The home’s built-in generator guarantees uninterrupted power in storm-prone settings. Its structured wiring system meets all of today’s needs and will handle future electronic demands. High-impact windows protect against the elements and, in tandem with a superb insulation system, provide state-of-the-art energy efficiency. Sensitive attention to interior finishes insures healthy indoor-air quality.
TNAH ’05 also has all of the bells and whistles of a world-class showcase house: a huge master suite, three “regular” bedrooms, a butler’s pantry, a three-car garage, library, computer niche, outdoor kitchen, pool, sauna, entertainment center and more.
As a laboratory home for the industry, The New American Home contains ideas, products and techniques that can be studied and copied by industry professionals and consumers.

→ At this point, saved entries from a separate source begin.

DFT results

HSE06 gives Ag6CuIn4Ni [Cm] an energy of mixing from Ag3CuIn2 and Ag3NiIn2 in the Amm2 structure of 0.413 meV/atom.
r2SCAN gives PtCoGeSi [Pmn21] a phonon-limited resistivity at 300 K of 24.3 μΩ cm.
PET-OMat-S (machine-learned potential) gives Mo3Nb2W [Cmmm] a lowest optical phonon at the zone centre (negative if imaginary) of 62.30 cm⁻¹.
AM05 predicts that Ni2RhSc3 [P4/mmm] (remark: doubtful: it includes the strain energy of another functional's geometry) has an energy of formation of -0.63 eV/atom.
r2SCAN+SOC gives NbWB2 [Pmc21] a volume of 10.8 Å³/atom.
PBEsol gives Bi2CaO6Sn [R3] a calculated smallest direct gap of 3.137 eV.
SevenNet-0 (machine-learned potential) gives ZrTa2Ti3 [P4/mmm] (remark: doubtful: it relaxed to a cell whose proportions differ from the given one's by over 8%; without LO-TO splitting) a top optical phonon of 151 cm-1.
r2SCAN+rVV10 gives BiSbSeTe2 [P2/m] (uniaxial [010] strain of +1.5%) an energy relative to the unstrained cell of 1.354 meV/atom and a uniaxial stress, positive in tension of 0.894 GPa.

For the first time in the history of TNAH, the major participants in the project — the builder (Goehring & Morgan), the architect (Bloodgood Sharp Buster), the interior designer (Saxon & Clark) and the developer (Baldwin Park) — are all members of the same local association — the Home Builders Association of Metro Orlando.
Registered attendees at the 2005 International Builders’ Show can tour the New American Home from Thursday, Jan. 13, through Sunday, Jan. 16, during show hours via free shuttle buses — tickets are required. The buses depart every half hour from the Orange County Convention Center. The show home is 17 miles from the convention center, and the tour takes approximately three hours, including travel time.
Free shuttle bus tickets can be picked up during show hours at the home's booth in Transportation Central in the C Hall Lobby of the West Building.